Hawkins, supra at 268. By the same token, we find that a person does not have a privacy interest in mail that has not been either sent or received by that person. Because neither Black nor Diorio asserted an ownership interest in the package addressed to Barbara Barsh, and because neither can assert the rights of Barbara Barsh, we find that they did not have a privacy interest in the package. Therefore, Black and Diorio’s motions to suppress should have been denied. Blee, supra.
¶ 21 Order reversed. Jurisdiction relinquished.
. The Commonwealth has complied with Pennsylvania Rule of Appellate Procedure 311(d):
In a criminal case, under the circumstances provided by law, the Commonwealth may take an appeal as of right from an order that does not end the entire case where the Commonwealth certifies in the notice of appeal that the order will terminate or substantially handicap the prosecution.
Pa. R.A.P. 311(d). See Commonwealth v. Dugger, 506 Pa. 537, 539, 486 A.2d 382, 383 (1985) (holding an order suppressing evidence is appealable only when it is apparent from the record that the order terminates or substantially handicaps the prosecution).

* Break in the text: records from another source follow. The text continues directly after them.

W -1.611 8.372 8.841
W 1.611 8.372 8.84
W 4.833 8.37 8.838
W 8.056 8.37 8.836
W 11.278 8.37 8.838
W -6.442 11.159 8.837
W -3.222 11.162 8.841
W 0 11.162 8.841
W 3.221 11.159 8.837
W 6.438 11.161 8.83
W 9.673 11.161 8.83
W 8.056 13.91 8.81
W -8.053 13.951 8.827
W -4.829 13.952 8.837
W -1.611 13.951 8.84
W 1.608 13.952 8.837
W 4.832 13.951 8.828
W -6.44 16.738 8.83
W 3.218 16.738 8.83
S 8.056 15.812 10.254
S 0.002 1.861 10.365
S 3.221 1.859 10.367
S 6.444 1.861 10.375
S 9.667 1.861 10.375
S 12.891 1.859 10.368
S 16.11 1.861 10.365
S -1.611 4.649 10.37
S 4.834 4.65 10.374
S 11.278 4.65 10.375
S 1.612 4.651 10.373
S 8.056 4.651 10.375
S 14.499 4.651 10.373
S -3.222 7.441 10.377
S 0 7.441 10.377
S 3.223 7.441 10.376
S 6.445 7.441 10.375
S 9.666 7.441 10.374
S 12.888 7.441 10.376
S -4.833 10.232 10.377
S -1.611 10.231 10.378
S 1.612 10.232 10.377
S 4.833 10.231 10.373
S 8.056 10.234 10.368
S 11.278 10.231 10.373
S -6.446 13.023 10.37
S -3.222 13.022 10.377
S 0.001 13.022 10.377
S 3.224 13.023 10.37
S 6.445 13.021 10.365
S 9.667 13.021 10.365
S -8.054 15.813 10.365
S -4.832 15.812 10.373
S -1.611 15.813 10.376
S 1.611 15.812 10.374
S 4.833 15.813 10.365
O 8.056 15.812 11.721

A slab (OS72W36, charge -1, net moment 1 μB), relaxed in r2SCAN+rVV10:
109
Lattice="19.4003 0 0 -9.7001 16.8011 0 0 0 19" pbc="T T F"
S 3.254 1.876 7.746
S 6.49 1.872 7.718
S 9.721 1.874 7.726
S 1.62 4.683 7.744
S 4.868 4.681 7.718
S 8.107 4.678 7.725
S -0.014 7.456 7.748
S 3.231 7.473 7.72
S 6.485 7.478 7.726
S -1.634 10.255 7.746
S 1.601 10.258 7.728
S 4.839 10.261 7.726
S -3.248 13.058 7.748
S -0.014 13.055 7.727
S 3.222 13.058 7.747
S -4.832 15.859 7.744
S -1.611 15.859 7.719
S 1.607 15.858 7.726
S 16.19 1.835 7.84
S 0.025 1.852 7.843
S 12.958 1.87 7.77
S -1.617 4.627 7.806
S 11.339 4.673 7.751
S 14.567 4.653 7.787
S -3.238 7.451 7.77
S 9.719 7.48 7.751
S 12.939 7.468 7.77
S -4.865 10.268 7.77
S 8.101 10.284 7.77
S 11.315 10.285 7.787
S -6.5 13.084 7.807
S 6.444 13.06 7.78
S 9.686 13.1 7.84
S 4.834 15.848 7.78
S -8.081 15.893 7.843
S 8.131 15.893 8.08
W 3.302 0.016 9.306
W 6.494 0.004 9.263
W 1.666 2.848 9.306
W 4.884 2.817 9.263
W 8.101 2.806 9.26
W 11.323 2.802 9.286
W 14.56 2.796 9.34
W -3.228 5.597 9.326
W 0.01 5.606 9.303
W 3.252 5.618 9.263
W 6.483 5.609 9.26
W 9.713 5.605 9.281
W 12.941 5.598 9.309
W -4.847 8.4 9.309
W -1.62 8.396 9.294
W 1.614 8.397 9.27
W 4.848 8.394 9.262
W 8.091 8.401 9.286
W 11.321 8.404 9.309
W -6.465 11.203 9.326
W -3.236 11.197 9.294
W -0.011 11.192 9.273
W 3.214 11.181 9.272
W 6.435 11.169 9.292
W 9.704 11.208 9.34
W -4.838 14.003 9.304
W -1.619 13.996 9.27
W 1.592 13.99 9.272
W 4.814 13.978 9.315
W -0.004 16.799 9.261
W 3.192 16.785 9.292
W -1.59 2.789 9.387
W 8.008 13.89 9.409
W -8.078 14.026 9.387
W 6.334 16.788 9.409
W 0.154 0.086 9.491
S 3.301 1.904 10.828
S 6.496 1.877 10.8
S 9.699 1.865 10.807
S 12.909 1.858 10.841
S 1.662 4.716 10.831
S 4.875 4.683 10.8
S 8.09 4.668 10.805
S 11.314 4.664 10.831
S 0.009 7.477 10.829
S 3.239 7.472 10.806
S 6.467 7.463 10.807
S 9.698 7.462 10.831
S 12.935 7.466 10.848
S 4.818 10.233 10.817
S 8.066 10.247 10.841
S -4.839 10.266 10.85
S -1.615 10.266 10.827
S 1.603 10.256 10.812
S 3.183 13.036 10.824
S -3.218 13.066 10.829
S -0.015 13.058 10.812
S -4.782 15.879 10.831
S -1.608 15.867 10.806
S 1.572 15.853 10.816
S 16.161 1.865 10.918
S 0.118 2.011 10.914
S -1.601 4.692 10.874
S 14.548 4.673 10.865
S -3.227 7.474 10.85
S 11.323 10.258 10.865
S 6.366 12.951 10.889
S -6.435 13.065 10.874
S 9.697 13.06 10.918
S 4.7 15.835 10.889
S -7.897 15.894 10.914
S 7.567 15.568 11.134
O 8.928 16.353 11.282

85
Lattice="7.7624 0 0 2.5875 7.3185 0 0 0 35" pbc="T T F"
W 3.881 0 6.5
W 1.294 0.915 6.5
W 6.469 1.83 6.5
W 3.881 2.744 6.5
W 1.294 3.659 6.5
W 6.469 4.574 6.5
W 3.881 5.489 6.5
W 9.056 6.404 6.5
W 0 0 8.741
W 5.175 0.915 8.741
W 2.587 1.83 8.741
W 7.762 2.744 8.741
W 5.175 3.659 8.741
W 2.587 4.574 8.741
W 7.762 5.489 8.741
W 5.175 6.404 8.741
W 1.311 0.926 10.983
W 6.48 1.837 10.984
W 3.874 2.742 10.984
W 9.04 3.65 10.988
W 6.46 4.574 11.003
W 3.888 5.486 10.974
W 9.045 6.396 10.965
W 6.468 7.316 10.987
W 2.695 7.227 13.113
W 5.186 0.963 13.173
W 5.11 3.737 13.201
W 2.557 4.539 13.197
W 7.772 5.484 13.223
W 2.583 1.865 13.253
W 7.709 2.719 13.342
W 5.241 6.436 13.355
B 6.952 0.936 14.74
B 9.323 6.06 14.712
B 5.863 2.299 14.806
W 1.378 0.996 15.54
W 3.795 2.753 15.603
W 9.01 3.851 15.574
W 6.291 4.503 15.587
W 3.61 5.473 15.585
B 5.446 6.589 15.577
W 7.496 7.156 15.639
B 7.367 2.333 15.679
B 9.289 5.981 16.395
B 5.847 2.378 16.526
W 7.647 0.079 17.843
W 5.096 6.537 17.786
W 2.474 1.956 17.902
W 7.637 2.838 17.865
W 7.673 5.575 17.905
W 5.013 3.842 17.981
W 2.474 4.642 17.966
W 5.017 1.071 18.071
W 1.161 1.03 20.127
W 3.746 0.109 20.179
W 6.348 1.959 20.18
W 3.739 2.87 20.196
W 8.932 3.774 20.177
W 6.344 4.699 20.161
W 3.759 5.628 20.155
W 8.938 6.523 20.159
W 7.637 0.127 22.396
W 5.05 1.034 22.407
W 2.46 1.947 22.403
W 7.642 2.869 22.4
W 5.048 3.784 22.404
W 2.462 4.701 22.402
W 7.64 5.615 22.405
W 5.047 6.527 22.397
W 3.755 0.124 24.649
W 1.168 1.038 24.649
W 6.343 1.953 24.649
W 3.755 2.868 24.649
W 8.93 3.783 24.649
W 6.343 4.698 24.649
W 3.755 5.612 24.649
W 8.93 6.527 24.649
W 7.636 0.124 26.889
W 5.049 1.038 26.889
W 2.461 1.953 26.889
W 7.636 2.868 26.889
W 5.049 3.783 26.889
W 2.461 4.698 26.889
W 7.636 5.612 26.889
W 5.049 6.527 26.889

The stack (B7W79), relaxed in r2SCAN under constraints:
86
Lattice="7.7624 0 0 2.5875 7.3185 0 0 0 35" pbc="T T F"
W 3.881 0 6.5
W 1.294 0.915 6.5
W 6.469 1.83 6.5
W 3.881 2.744 6.5
W 1.294 3.659 6.5
W 6.469 4.574 6.5
W 3.881 5.489 6.5
W 9.056 6.404 6.5
W 0 0 8.741
W 5.175 0.915 8.741
W 2.587 1.83 8.741
W 7.762 2.744 8.741
W 5.175 3.659 8.741
W 2.587 4.574 8.741
W 7.762 5.489 8.741
W 5.175 6.404 8.741
W 3.872 0.004 10.989
W 1.305 0.922 10.995
W 6.469 1.833 10.988
W 3.874 2.743 10.995
W 9.05 3.653 11
W 6.469 4.58 10.984
W 3.889 5.488 10.967
W 9.06 6.413 10.954
W 5.204 0.885 13.199
W 5.128 3.673 13.197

. Pursuant to Pennsylvania Rule of Appellate Procedure 513, these appeals have been consolidated. Rule 513 states in pertinent part:
[w]here there is more than one appeal from the same order, or where the same question is involved in two or more appeals in different cases, the appellate court may, in its discretion, order them to be argued together in all particulars as if but a single appeal.*1255 Appeals may be consolidated by stipulation of the parties to the several appeals.
Pa.R.A.P. 513.
See e.g. Rakas v. Illinois, 439 U.S. 128, 99 S.Ct. 421, 58 L.Ed.2d 387 (1978) and Mancusi v. DeForte, 392 U.S. 364, 88 S.Ct. 2120, 20 L.Ed.2d 1154 (1968) (reevaluating the "automatic standing” rule applied to alleged Fourth Amendment violations' in Jones v. United States, 362 U.S. 257, 80 S.Ct. 725, 4 L.Ed.2d 697 (1960), which held the mere charge of a defendant with a possessory offense conferred standing to assert an alleged Fourth Amendment violation).
. We have divided this principle into two concepts: (1) standing to litigate a suppression claim; and (2) the existence of a reasonable and legitimate expectation of privacy in the thing seized. See Commonwealth v. Peterson, 535 Pa. 492, 497, 636 A.2d 615 617 (1993).